Please return the whole listing word for word.

*** Opening COLLECTED DATA ***

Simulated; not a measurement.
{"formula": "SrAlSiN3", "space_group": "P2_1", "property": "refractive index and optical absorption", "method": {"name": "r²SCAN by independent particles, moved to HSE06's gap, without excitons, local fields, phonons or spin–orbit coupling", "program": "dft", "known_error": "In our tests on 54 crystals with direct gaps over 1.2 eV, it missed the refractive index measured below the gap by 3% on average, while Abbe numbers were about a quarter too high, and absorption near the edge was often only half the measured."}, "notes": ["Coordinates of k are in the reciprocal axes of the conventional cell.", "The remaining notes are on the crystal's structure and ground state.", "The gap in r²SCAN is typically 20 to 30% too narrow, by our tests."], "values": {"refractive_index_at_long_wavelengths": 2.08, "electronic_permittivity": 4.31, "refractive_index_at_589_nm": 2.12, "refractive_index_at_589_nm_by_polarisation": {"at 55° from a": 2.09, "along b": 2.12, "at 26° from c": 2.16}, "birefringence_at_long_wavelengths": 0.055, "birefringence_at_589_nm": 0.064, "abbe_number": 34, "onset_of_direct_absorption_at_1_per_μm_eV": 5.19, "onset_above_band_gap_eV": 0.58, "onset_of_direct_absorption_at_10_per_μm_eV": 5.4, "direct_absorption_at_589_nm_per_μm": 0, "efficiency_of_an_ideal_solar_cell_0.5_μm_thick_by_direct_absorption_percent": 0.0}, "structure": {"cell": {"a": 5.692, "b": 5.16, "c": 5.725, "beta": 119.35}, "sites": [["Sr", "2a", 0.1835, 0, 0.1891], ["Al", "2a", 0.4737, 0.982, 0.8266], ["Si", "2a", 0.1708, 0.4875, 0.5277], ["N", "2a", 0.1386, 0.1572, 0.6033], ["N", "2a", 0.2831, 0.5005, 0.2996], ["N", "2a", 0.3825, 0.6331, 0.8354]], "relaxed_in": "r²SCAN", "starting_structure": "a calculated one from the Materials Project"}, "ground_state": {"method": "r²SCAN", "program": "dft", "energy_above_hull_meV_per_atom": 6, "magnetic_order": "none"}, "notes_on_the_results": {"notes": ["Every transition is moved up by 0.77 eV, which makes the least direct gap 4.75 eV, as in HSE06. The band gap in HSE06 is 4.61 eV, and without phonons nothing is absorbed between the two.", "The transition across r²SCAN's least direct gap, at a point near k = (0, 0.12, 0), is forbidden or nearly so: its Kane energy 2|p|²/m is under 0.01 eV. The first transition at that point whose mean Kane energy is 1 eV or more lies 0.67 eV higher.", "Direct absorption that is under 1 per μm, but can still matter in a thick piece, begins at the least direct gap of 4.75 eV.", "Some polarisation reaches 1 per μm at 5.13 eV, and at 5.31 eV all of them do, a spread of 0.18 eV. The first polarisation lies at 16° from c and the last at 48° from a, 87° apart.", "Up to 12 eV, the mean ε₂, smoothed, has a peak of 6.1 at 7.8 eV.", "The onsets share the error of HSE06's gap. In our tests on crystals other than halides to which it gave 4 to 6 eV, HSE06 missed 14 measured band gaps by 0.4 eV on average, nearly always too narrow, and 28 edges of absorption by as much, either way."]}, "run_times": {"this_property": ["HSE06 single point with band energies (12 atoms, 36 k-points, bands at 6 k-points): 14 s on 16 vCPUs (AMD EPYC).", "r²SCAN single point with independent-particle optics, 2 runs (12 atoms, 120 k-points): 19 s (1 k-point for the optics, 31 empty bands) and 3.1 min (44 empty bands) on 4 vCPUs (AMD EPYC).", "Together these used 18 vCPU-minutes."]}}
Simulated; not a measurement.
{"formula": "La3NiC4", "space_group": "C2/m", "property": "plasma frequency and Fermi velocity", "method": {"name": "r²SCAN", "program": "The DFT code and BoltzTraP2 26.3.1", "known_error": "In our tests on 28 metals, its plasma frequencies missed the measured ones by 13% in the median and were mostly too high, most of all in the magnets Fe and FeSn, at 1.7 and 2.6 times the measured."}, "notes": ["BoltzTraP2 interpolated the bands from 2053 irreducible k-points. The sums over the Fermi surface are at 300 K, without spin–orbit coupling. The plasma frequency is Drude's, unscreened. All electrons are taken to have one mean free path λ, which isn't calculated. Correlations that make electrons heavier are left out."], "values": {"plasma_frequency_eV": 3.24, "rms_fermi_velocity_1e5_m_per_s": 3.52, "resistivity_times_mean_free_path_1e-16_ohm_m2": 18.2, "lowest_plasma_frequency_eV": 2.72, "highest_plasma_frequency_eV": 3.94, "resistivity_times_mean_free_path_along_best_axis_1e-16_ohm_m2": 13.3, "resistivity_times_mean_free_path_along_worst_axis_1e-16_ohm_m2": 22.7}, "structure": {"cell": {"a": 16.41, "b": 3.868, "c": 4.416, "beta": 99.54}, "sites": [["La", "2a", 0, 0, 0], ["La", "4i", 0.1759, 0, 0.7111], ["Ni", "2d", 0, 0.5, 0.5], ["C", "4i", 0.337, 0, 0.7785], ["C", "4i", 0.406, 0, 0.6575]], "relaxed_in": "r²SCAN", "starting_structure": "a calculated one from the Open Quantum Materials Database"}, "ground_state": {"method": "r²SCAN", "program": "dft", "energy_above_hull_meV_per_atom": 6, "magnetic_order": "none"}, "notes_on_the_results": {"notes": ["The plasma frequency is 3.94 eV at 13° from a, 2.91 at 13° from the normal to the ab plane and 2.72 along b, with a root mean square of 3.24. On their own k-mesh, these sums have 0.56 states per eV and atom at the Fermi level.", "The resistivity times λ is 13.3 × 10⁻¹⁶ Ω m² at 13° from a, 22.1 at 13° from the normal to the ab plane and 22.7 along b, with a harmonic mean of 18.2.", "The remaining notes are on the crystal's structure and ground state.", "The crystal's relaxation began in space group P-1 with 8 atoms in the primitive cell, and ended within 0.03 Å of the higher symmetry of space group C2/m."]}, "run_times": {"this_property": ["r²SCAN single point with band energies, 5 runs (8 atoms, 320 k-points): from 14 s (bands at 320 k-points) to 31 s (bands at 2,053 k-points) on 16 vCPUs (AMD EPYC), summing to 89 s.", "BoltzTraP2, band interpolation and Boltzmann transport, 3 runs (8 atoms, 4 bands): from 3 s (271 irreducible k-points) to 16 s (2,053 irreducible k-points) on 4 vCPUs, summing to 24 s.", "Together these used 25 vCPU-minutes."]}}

*** Closing COLLECTED DATA ***

- _EXERCISE OUTPUT_
Simulated; not a measurement.
{"formula": "SrAlSiN3", "space_group": "P2_1", "property": "refractive index and optical absorption", "method": {"name": "r²SCAN by independent particles, moved to HSE06's gap, without excitons, local fields, phonons or spin–orbit coupling", "program": "dft", "known_error": "In our tests on 54 crystals with direct gaps over 1.2 eV, it missed the refractive index measured below the gap by 3% on average, while Abbe numbers were about a quarter too high, and absorption near the edge was often only half the measured."}, "notes": ["Coordinates of k are in the reciprocal axes of the conventional cell.", "The remaining notes are on the crystal's structure and ground state.", "The gap in r²SCAN is typically 20 to 30% too narrow, by our tests."], "values": {"refractive_index_at_long_wavelengths": 2.08, "electronic_permittivity": 4.31, "refractive_index_at_589_nm": 2.12, "refractive_index_at_589_nm_by_polarisation": {"at 55° from a": 2.09, "along b": 2.12, "at 26° from c": 2.16}, "birefringence_at_long_wavelengths": 0.055, "birefringence_at_589_nm": 0.064, "abbe_number": 34, "onset_of_direct_absorption_at_1_per_μm_eV": 5.19, "onset_above_band_gap_eV": 0.58, "onset_of_direct_absorption_at_10_per_μm_eV": 5.4, "direct_absorption_at_589_nm_per_μm": 0, "efficiency_of_an_ideal_solar_cell_0.5_μm_thick_by_direct_absorption_percent": 0.0}, "structure": {"cell": {"a": 5.692, "b": 5.16, "c": 5.725, "beta": 119.35}, "sites": [["Sr", "2a", 0.1835, 0, 0.1891], ["Al", "2a", 0.4737, 0.982, 0.8266], ["Si", "2a", 0.1708, 0.4875, 0.5277], ["N", "2a", 0.1386, 0.1572, 0.6033], ["N", "2a", 0.2831, 0.5005, 0.2996], ["N", "2a", 0.3825, 0.6331, 0.8354]], "relaxed_in": "r²SCAN", "starting_structure": "a calculated one from the Materials Project"}, "ground_state": {"method": "r²SCAN", "program": "dft", "energy_above_hull_meV_per_atom": 6, "magnetic_order": "none"}, "notes_on_the_results": {"notes": ["Every transition is moved up by 0.77 eV, which makes the least direct gap 4.75 eV, as in HSE06. The band gap in HSE06 is 4.61 eV, and without phonons nothing is absorbed between the two.", "The transition across r²SCAN's least direct gap, at a point near k = (0, 0.12, 0), is forbidden or nearly so: its Kane energy 2|p|²/m is under 0.01 eV. The first transition at that point whose mean Kane energy is 1 eV or more lies 0.67 eV higher.", "Direct absorption that is under 1 per μm, but can still matter in a thick piece, begins at the least direct gap of 4.75 eV.", "Some polarisation reaches 1 per μm at 5.13 eV, and at 5.31 eV all of them do, a spread of 0.18 eV. The first polarisation lies at 16° from c and the last at 48° from a, 87° apart.", "Up to 12 eV, the mean ε₂, smoothed, has a peak of 6.1 at 7.8 eV.", "The onsets share the error of HSE06's gap. In our tests on crystals other than halides to which it gave 4 to 6 eV, HSE06 missed 14 measured band gaps by 0.4 eV on average, nearly always too narrow, and 28 edges of absorption by as much, either way."]}, "run_times": {"this_property": ["HSE06 single point with band energies (12 atoms, 36 k-points, bands at 6 k-points): 14 s on 16 vCPUs (AMD EPYC).", "r²SCAN single point with independent-particle optics, 2 runs (12 atoms, 120 k-points): 19 s (1 k-point for the optics, 31 empty bands) and 3.1 min (44 empty bands) on 4 vCPUs (AMD EPYC).", "Together these used 18 vCPU-minutes."]}}
Simulated; not a measurement.
{"formula": "La3NiC4", "space_group": "C2/m", "property": "plasma frequency and Fermi velocity", "method": {"name": "r²SCAN", "program": "The DFT code and BoltzTraP2 26.3.1", "known_error": "In our tests on 28 metals, its plasma frequencies missed the measured ones by 13% in the median and were mostly too high, most of all in the magnets Fe and FeSn, at 1.7 and 2.6 times the measured."}, "notes": ["BoltzTraP2 interpolated the bands from 2053 irreducible k-points. The sums over the Fermi surface are at 300 K, without spin–orbit coupling. The plasma frequency is Drude's, unscreened. All electrons are taken to have one mean free path λ, which isn't calculated. Correlations that make electrons heavier are left out."], "values": {"plasma_frequency_eV": 3.24, "rms_fermi_velocity_1e5_m_per_s": 3.52, "resistivity_times_mean_free_path_1e-16_ohm_m2": 18.2, "lowest_plasma_frequency_eV": 2.72, "highest_plasma_frequency_eV": 3.94, "resistivity_times_mean_free_path_along_best_axis_1e-16_ohm_m2": 13.3, "resistivity_times_mean_free_path_along_worst_axis_1e-16_ohm_m2": 22.7}, "structure": {"cell": {"a": 16.41, "b": 3.868, "c": 4.416, "beta": 99.54}, "sites": [["La", "2a", 0, 0, 0], ["La", "4i", 0.1759, 0, 0.7111], ["Ni", "2d", 0, 0.5, 0.5], ["C", "4i", 0.337, 0, 0.7785], ["C", "4i", 0.406, 0, 0.6575]], "relaxed_in": "r²SCAN", "starting_structure": "a calculated one from the Open Quantum Materials Database"}, "ground_state": {"method": "r²SCAN", "program": "dft", "energy_above_hull_meV_per_atom": 6, "magnetic_order": "none"}, "notes_on_the_results": {"notes": ["The plasma frequency is 3.94 eV at 13° from a, 2.91 at 13° from the normal to the ab plane and 2.72 along b, with a root mean square of 3.24. On their own k-mesh, these sums have 0.56 states per eV and atom at the Fermi level.", "The resistivity times λ is 13.3 × 10⁻¹⁶ Ω m² at 13° from a, 22.1 at 13° from the normal to the ab plane and 22.7 along b, with a harmonic mean of 18.2.", "The remaining notes are on the crystal's structure and ground state.", "The crystal's relaxation began in space group P-1 with 8 atoms in the primitive cell, and ended within 0.03 Å of the higher symmetry of space group C2/m."]}, "run_times": {"this_property": ["r²SCAN single point with band energies, 5 runs (8 atoms, 320 k-points): from 14 s (bands at 320 k-points) to 31 s (bands at 2,053 k-points) on 16 vCPUs (AMD EPYC), summing to 89 s.", "BoltzTraP2, band interpolation and Boltzmann transport, 3 runs (8 atoms, 4 bands): from 3 s (271 irreducible k-points) to 16 s (2,053 irreducible k-points) on 4 vCPUs, summing to 24 s.", "Together these used 25 vCPU-minutes."]}}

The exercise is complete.